Rev. RAY INNEN PARCHELO
is a novice Tendai priest and founder of the Red Maple Sangha, the first lay Buddhist community in Eastern Ontario.
We possess many extraordinary qualities, but humans are but one form of animal life, so we share our compassion, kindness, competitiveness and determination (to name a few) with countless other beings.
I think this question is looking for something unique to humans. Qualities may be different, but may include capacities, such as our capacity for reason, certain kinds of intelligence and physical details, such as our opposable thumb or the ability to walk upright.
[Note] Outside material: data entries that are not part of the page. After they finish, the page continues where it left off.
Relaxed point defects in SnAg2HgTe2S2 (P1)

Each is one defect in a periodic cell, named by the atoms that it adds and removes. Nearby atoms may have rearranged, and its site needn't be the most stable one. Unless it was free, the lattice is the bulk crystal's, which may come from another functional.

One S vacancy (Ag12Hg6S11Sn6Te12, charge -2), relaxed in r2SCAN+rVV10:
47
Lattice="-7.4276 -6.7118 -5.5487 0.1966 10.0917 -5.5475 4.9079 -2.2959 -10.9941" pbc="T T T"
S -1.114 2.453 -19.805
Hg 1.734 4.649 -18.744
Hg -2.417 -2.268 -18.039
Te -3.508 0.158 -17.187
Ag 1.065 -0.354 -16.779
Te 0.129 2.243 -16.281
Te -2.342 -3.918 -15.795
Ag -2.15 1.354 -14.984
S 1.032 -1.714 -14.516
S 3.721 3.416 -14.53
S -3.566 3.474 -14.476
Sn 1.359 2.985 -13.961
Sn -3.58 -8.257 -13.852
Sn -1.146 -2.498 -13.711
S 0.203 5.014 -13.187
S -2.246 -0.374 -13.142
Hg -4.691 -1.027 -12.676
Hg 2.466 -1.136 -12.39
Hg -2.248 4.342 -12.36
Te -1.172 -4.467 -11.796
Te 1.435 1.382 -11.681
Te -5.901 1.315 -11.639
Ag -3.768 -5.167 -11.089
Ag 1.405 5.795 -11.129
Ag -1.169 0.583 -11.028
Te -4.984 -2.722 -10.389
Te 2.456 -2.956 -10.291
Te -2.185 3.015 -9.946
Ag -0.249 -3.296 -9.473
Ag -4.852 2.607 -9.278
Ag 2.573 2.231 -9.179
S -1.271 -1.027 -9.009
S 1.497 4.468 -8.974
Sn -3.596 -1.446 -8.367
Sn -6.075 -7.073 -8.276
Sn -0.813 4.616 -7.902
S -4.821 0.573 -7.717
S 2.535 0.384 -7.546
Hg 0.019 -0.069 -6.942
Te -3.598 -3.178 -6.199
Te -1.101 2.332 -6.155
Ag -0.987 6.811 -5.865
Ag -6.158 -4.196 -5.505
Te 0.012 -1.819 -4.69
Ag -2.642 -1.415 -4.278
Ag -0.098 3.43 -3.801
S 0.122 1.639 -2.045

One S vacancy (Ag12Hg6S11Sn6Te12, charge -1, atomic moments summing to 0.7 μB), relaxed in r2SCAN+rVV10:
47
Lattice="-7.4276 -6.7118 -5.5487 0.1966 10.0917 -5.5475 4.9079 -2.2959 -10.9941" pbc="T T T"
S -1.096 2.438 -19.817
Hg 2.086 4.518 -18.427
Hg -2.404 -2.214 -17.95
Te -3.512 0.21 -17.182
Ag 1.086 -0.376 -16.731
Ag 3.96 5.101 -16.253
Te 0.144 2.222 -16.244
Te -2.391 -3.951 -15.793
Ag -2.127 1.309 -14.95
S 1.062 -1.784 -14.527
S -3.547 3.445 -14.528
S 3.753 3.4 -14.435
Sn 1.366 3.004 -13.932
Sn -3.577 -8.184 -13.832
Sn -1.121 -2.563 -13.737
S -2.33 -0.503 -13.2
S 0.211 5.038 -13.186
Hg -4.807 -1.118 -12.631
Hg 2.568 -1.054 -12.499
Hg -2.252 4.383 -12.457
Te -0.965 -4.599 -11.862
Te -5.869 1.32 -11.685
Te 1.366 1.354 -11.691
Ag -3.607 -5.206 -11.13
Ag -1.202 0.388 -11.131
Ag 1.399 5.867 -11.134
Te -4.854 -2.804 -10.363
Te 2.287 -2.708 -10.25
Te -2.284 2.819 -10.181
Ag -0.406 -3.357 -9.488
Ag 2.486 2.3 -9.252
Ag -4.905 2.569 -9.281
S -1.269 -1.046 -8.993
S 1.343 4.51 -8.995
Sn -6.06 -7.063 -8.32
Sn -3.587 -1.441 -8.308
Sn -1.049 4.451 -8.204
S -4.815 0.574 -7.689
S 2.559 0.488 -7.549
Hg 0.044 0.002 -6.974
Te -3.626 -3.212 -6.159
Te -1.113 2.418 -6.217
Ag -6.192 -4.21 -5.514
Te -0.011 -1.755 -4.738
Ag -2.658 -1.536 -4.176
Ag -0.025 3.475 -3.895
S 0.163 1.676 -2.111

One Te vacancy (Ag12Hg6S12Sn6Te11, charge +2), loosely relaxed in r2SCAN+rVV10:
47
Lattice="-7.4276 -6.7118 -5.5487 0.1966 10.0917 -5.5475 4.9079 -2.2959 -10.9941" pbc="T T T"
S -1.235 2.528 -20.149
Hg -2.426 -2.239 -18.253
Hg 0.366 2.728 -18.209
Te -3.334 0.207 -17.217
Ag 1.094 -0.651 -16.524
Te -2.383 -3.784 -15.858
Te -0.154 1.737 -15.729
Sn -0.82 -1.859 -14.663
S 3.856 3.399 -14.676
Ag -2.785 1.159 -14.558
S 1.549 -2.155 -14.409
S -3.566 3.511 -14.414
Sn -3.691 -8.188 -13.857
Sn 1.558 3.039 -13.928
S 0.262 5.008 -13.226
S -2.15 -0.696 -13.026
Hg -4.924 -0.957 -12.488
Hg -2.22 4.585 -12.411
Hg 2.568 -0.911 -12.336
Te -5.933 1.443 -11.631
Te 1.614 1.555 -11.589
Ag 1.482 6.018 -11.278
Ag -0.914 0.517 -11.212
Ag -4.139 -5.567 -11.052
Te -4.587 -2.831 -10.468
Te 2.391 -2.828 -10.325
Te -2.345 2.789 -10.315
Ag -4.924 2.605 -9.262
Ag 2.562 2.649 -9.106
S -1.185 -0.868 -9.04
S 1.281 4.766 -8.996
Ag -0.02 -3.005 -8.931
Sn -3.49 -1.345 -8.387
Sn -6.099 -6.966 -8.277
Sn -0.976 4.128 -8.323
S -4.768 0.628 -7.669
S 2.509 0.568 -7.738
S -2.293 6.112 -7.676
Hg -0.028 0.103 -6.914
Te -3.481 -3.043 -6.201
Te -1.168 2.487 -6.092
Ag -6.069 -3.853 -5.8
Ag -1.069 7.201 -5.763
Te 0.133 -1.673 -4.775
Ag 0.295 3.533 -3.927
Ag -2.393 -2.141 -3.803
S 0.146 1.776 -2.137

One Te vacancy (Ag12Hg6S12Sn6Te11, charge -2), loosely relaxed in r2SCAN+rVV10:
47
Lattice="-7.4276 -6.7118 -5.5487 0.1966 10.0917 -5.5475 4.9079 -2.2959 -10.9941" pbc="T T T"
S -1.007 2.608 -19.747
Hg -2.302 -2.188 -17.909
Te -3.504 0.262 -17.294
Ag 1.105 -0.626 -16.656
Te 0.229 2.01 -16.203
Te -2.236 -3.931 -15.798
Ag -2.142 1.36 -15.072
S 1.119 -2.134 -14.566
S -3.548 3.439 -14.477
S 3.811 3.46 -14.454
Sn -3.493 -8.143 -13.954
Sn 1.476 2.893 -13.948
Sn -1.095 -2.771 -13.411
S -2.286 -0.483 -13.418
S 0.254 4.911 -13.189
Hg 2.516 -1.195 -12.675
Hg -4.623 -0.912 -12.622
Hg -2.255 4.526 -12.452
Te 1.466 1.25 -11.724
Te -5.963 1.377 -11.653
Hg 0.054 -4.972 -11.464
Ag -1.13 0.32 -11.356
Ag 1.369 6.013 -11.207
Ag -4.071 -5.479 -11.076
Te -4.72 -2.804 -10.495
Te 2.474 -2.824 -10.347
Te -2.274 2.743 -10.32
Ag 2.597 2.513 -9.425
Ag -4.885 2.72 -9.329
Ag -0.013 -3.203 -9.12
S -1.184 -1.034 -9.104
S 1.369 4.656 -9.008
Sn -3.507 -1.436 -8.398
Sn -0.951 4.227 -8.36
Sn -6.084 -7.08 -8.335
S -4.729 0.6 -7.823
S 2.611 0.579 -7.774
S -2.31 6.092 -7.695
Hg 0.127 0.073 -7.061
Te -3.568 -3.117 -6.189
Te -1.094 2.44 -6.218
Ag -1.112 7.011 -5.686
Ag -6.179 -4.189 -5.546
Te -0.058 -1.649 -4.816
Ag 0.105 3.568 -3.893
Ag -2.644 -2.047 -3.652
S 0.184 1.692 -2.154

One Te vacancy (Ag12Hg6S12Sn6Te11, charge +1, atomic moments summing to 0.7 μB), loosely relaxed in r2SCAN+rVV10:
47
Lattice="-7.4276 -6.7118 -5.5487 0.1966 10.0917 -5.5475 4.9079 -2.2959 -10.9941" pbc="T T T"
S -1.22 2.483 -20.174
Hg 0.371 2.766 -18.243
Hg -2.494 -2.411 -18.053
Te -3.264 0.212 -17.208
Te -2.311 -3.914 -15.739
Te -0.113 1.793 -15.749
Sn -0.879 -1.628 -14.889
S 3.829 3.447 -14.622
S 1.523 -2.156 -14.498
Ag -2.728 1.197 -14.476
S -3.564 3.525 -14.431
Sn -3.683 -8.219 -13.869
Sn 1.53 3.065 -13.9
S 0.25 5.036 -13.179
S -2.232 -0.726 -12.995
Hg -4.851 -0.978 -12.508
Hg 2.414 -0.929 -12.487
Hg -2.245 4.587 -12.406
Te -5.926 1.411 -11.641
Te 1.56 1.524 -11.603
Ag -0.979 0.525 -11.251
Ag 1.557 6.041 -11.288
Ag -4.148 -5.518 -11.067
Te -4.671 -2.828 -10.42
Te 2.365 -2.79 -10.356
Te -2.367 2.8 -10.29
Ag -4.939 2.542 -9.224
Ag 2.579 2.629 -9.145
S -1.2 -0.856 -9.043
S 1.32 4.765 -9.021
Ag -0.007 -2.987 -8.91
Sn -3.497 -1.356 -8.379
Sn -6.094 -6.986 -8.28
Sn -0.934 4.144 -8.349
S 2.525 0.542 -7.741
S -4.817 0.569 -7.666
S -2.256 6.115 -7.656
Hg -0.019 0.084 -6.916
Te -3.457 -3.031 -6.175
Te -1.046 2.528 -6.106
Ag -6.038 -3.908 -5.847
Ag -3.658 1.687 -5.678
Ag -1.085 7.236 -5.716
Te 0.136 -1.689 -4.779
Ag 0.234 3.574 -3.788
Ag -2.387 -2.122 -3.744
S 0.105 1.722 -2.118

One Te vacancy (Ag12Hg6S12Sn6Te11, charge -1, atomic moments summing to 0.7 μB), loosely relaxed in r2SCAN+rVV10:
47
Lattice="-7.4276 -6.7118 -5.5487 0.1966 10.0917 -5.5475 4.9079 -2.2959 -10.9941" pbc="T T T"
S -1.153 2.515 -19.745
Hg -2.262 -2.219 -17.958

Mo 3.96 8.963 27.64
Mo 8.161 0.788 29.854
Mo 2.956 1.65 29.854
Mo 5.977 2.511 29.854
Mo 0.773 3.372 29.854
Mo 3.793 4.233 29.854
Mo 6.814 5.095 29.854
Mo 1.61 5.956 29.854
Mo 4.631 6.817 29.854
Mo 7.651 7.678 29.854
Mo 2.447 8.54 29.854
Mo 5.468 9.401 29.854
Mo 6.65 0.358 32.07
Mo 1.446 1.219 32.07
Mo 4.467 2.08 32.07
Mo 7.488 2.941 32.07
Mo 2.283 3.803 32.07
Mo 5.304 4.664 32.07
Mo 8.325 5.525 32.07
Mo 3.12 6.386 32.07
Mo 6.141 7.248 32.07
Mo 0.936 8.109 32.07
Mo 3.957 8.97 32.07

The stack (Mo58O12Si52Ti26), relaxed in r2SCAN under constraints:
148
Lattice="8.2254 0 0 0.3277 9.4739 0 0 0 39" pbc="T T F"
Si 0.713 1.214 6.5
Si 3.481 1.155 6.5
Ti 6.21 1.184 6.507
Si 7.676 3.523 6.5
Ti 2.179 3.553 6.507
Si 4.908 3.582 6.5
Si 3.645 5.892 6.5
Ti 6.374 5.921 6.507
Si 0.877 5.951 6.5
Ti 2.343 8.29 6.507
Si 5.072 8.319 6.5
Si 7.84 8.26 6.5
Ti 0 0 8.623
Si 2.729 0.03 8.63
Si 1.466 2.339 8.63
Ti 4.195 2.368 8.623
Si 6.923 2.398 8.63
Ti 0.164 4.737 8.623
Si 5.661 4.707 8.63
Si 2.893 4.767 8.63
Si 1.63 7.076 8.63
Ti 4.359 7.105 8.623
Si 7.087 7.135 8.63
Si 5.824 9.444 8.63
Si 5.739 7.066 10.749
Ti 4.115 0.001 10.789
Si 6.843 0.053 10.758
Si 5.58 2.323 10.788
Ti 0.082 2.379 10.807
Si 2.8 2.404 10.775
Si 1.548 4.696 10.774
Ti 4.27 4.721 10.781
Si 7.006 4.771 10.766
Ti 0.252 7.116 10.768
Si 2.968 7.139 10.769
Si 1.706 9.43 10.776
Si 7.785 5.863 12.85
Ti 6.463 8.273 12.849
Si 7.552 1.119 12.919
Ti 2.075 1.19 12.897
Si 3.539 3.509 12.925
Ti 6.299 3.557 12.905
Ti 2.242 5.93 12.909
Si 4.986 5.941 12.869
Si 0.933 8.33 12.945
Si 3.692 8.274 12.9
Si 4.851 1.181 12.97
Si 0.809 3.613 12.99
Si 5.061 8.209 14.933
Si 0.654 1.136 15.021
Si 3.438 1.121 15.023
Si 4.889 3.463 14.981
Si 3.659 5.873 14.979
Ti 6.432 5.927 14.972
Si 7.654 3.322 15.076
Si 0.88 6.189 15.073
Ti 2.386 8.329 15.133
Si 7.77 8.315 15.058
Ti 2.193 3.443 15.21
Ti 6.099 1.046 15.335
O 6.534 5.647 16.945
Si 7.646 4.457 17.121
Ti 4.353 9.142 17.14
Ti 4.253 2.521 17.244
O 2.196 3.015 17.231
Ti 4.674 6.11 17.224
O 2.291 8.593 17.204
O 5.616 0.915 17.307
Si 1.479 6.966 17.399
Ti 1.489 1.093 17.497
O 0.777 5.146 17.75
O 5.362 7.806 17.934
O 4.322 4.316 17.954
O 2.828 6.343 18.136
O 7.037 3.424 18.216
O 3.267 1.068 18.318
O 8.468 7.545 18.341
Ti 7.115 8.918 18.264
O 8.13 0.833 18.382
Ti 2.47 4.441 18.598
Si 7.06 3.32 19.865
Mo 3.03 1.455 20.399
Mo 8.014 1.03 20.534
Mo 8.329 7.355 20.555
Si 1.127 3.108 20.691
Si 4.305 6.059 20.732
Si 4.257 8.389 20.742
Si 6.513 8.898 20.739
Si 5.504 1.853 20.793
Si 6.673 5.434 20.909
Si 1.615 5.469 20.918
Si 3.62 3.795 20.96
Si 1.983 8.927 20.987
Mo 7.221 3.263 22.77
Mo 2.813 6.776 22.779
Mo 5.836 7.606 22.808
Mo 1.181 1.535 22.867
Mo 5.003 4.955 22.919
Mo 6.371 0.729 22.991
Mo 4.194 2.352 22.985
Mo 2.01 4.08 22.985
Mo 8.079 5.851 22.967
Mo 0.56 8.484 22.975
Mo 3.632 9.357 23.002
Mo 7.863 1.146 25.139
Mo 5.709 2.857 25.126
Mo 0.459 3.689 25.105
Mo 3.504 4.583 25.146
Mo 6.526 5.437 25.106
Mo 1.332 6.304 25.117
Mo 4.342 7.143 25.094
Mo 7.346 8 25.127
Mo 2.141 8.88 25.133
Mo 4.842 0.242 25.154
Mo 2.666 2.002 25.17
Mo 6.356 0.693 27.34
Mo 1.153 1.555 27.345
Mo 4.173 2.417 27.34
Mo 7.192 3.282 27.333
Mo 1.986 4.145 27.345
Mo 5.011 4.996 27.339
Mo 8.033 5.856 27.333
Mo 2.824 6.725 27.337
Mo 5.845 7.573 27.342
Mo 0.638 8.442 27.343
Mo 3.669 9.298 27.339
Mo 4.847 0.26 29.562
Mo 7.868 1.122 29.562
Mo 2.663 1.983 29.562
Mo 5.684 2.844 29.562
Mo 0.479 3.705 29.562
Mo 3.5 4.567 29.562
Mo 6.521 5.428 29.562
Mo 1.316 6.289 29.562
Mo 4.337 7.151 29.562
Mo 7.358 8.012 29.562
Mo 2.154 8.873 29.562
Mo 6.357 0.691 31.779
Mo 1.153 1.552 31.779
Mo 4.173 2.414 31.779
Mo 7.194 3.275 31.779
Mo 1.99 4.136 31.779
Mo 5.011 4.997 31.779
Mo 8.031 5.859 31.779
Mo 2.827 6.72 31.779
Mo 5.848 7.581 31.779
Mo 0.643 8.442 31.779
Mo 3.664 9.304 31.779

In his book, Embassytown, China Mieville uses a future and distant space fantasy to delve into this question. He suggests our most unique quality is our fluency with metaphor.
In the novel, an alien race learns from humans how to borrow this “lying” to lead them into a radically new mental space. They learn to mimic our use of metaphors, to move from their strictly factual and referential existence into one rich with possible meanings, lavish as a painting or poem. It’s not such a stretch to see his metaphor for our lives, and the importance of symbolic language to full human experience.
This use of metaphor and symbols is one of the primary dimensions of our human and, more specifically religious intelligence. We can construct an imaginary parallel world which is both true and untrue at the same time, one which permits us to extend our understanding of our universe and our place in it as no reasoning can accomplish.
Metaphor enables storytelling, in a secular and sacred way. No other creature can spin symbol-worlds, enter and dwell in them, allowing them to remain transparent over and through the concreteness of flesh and stone.
We can say “I am the spring breeze, the breath of the newly emerging world” and simultaneously know we are and are not that. Yet we have this quality that dwells both in and not in that claim.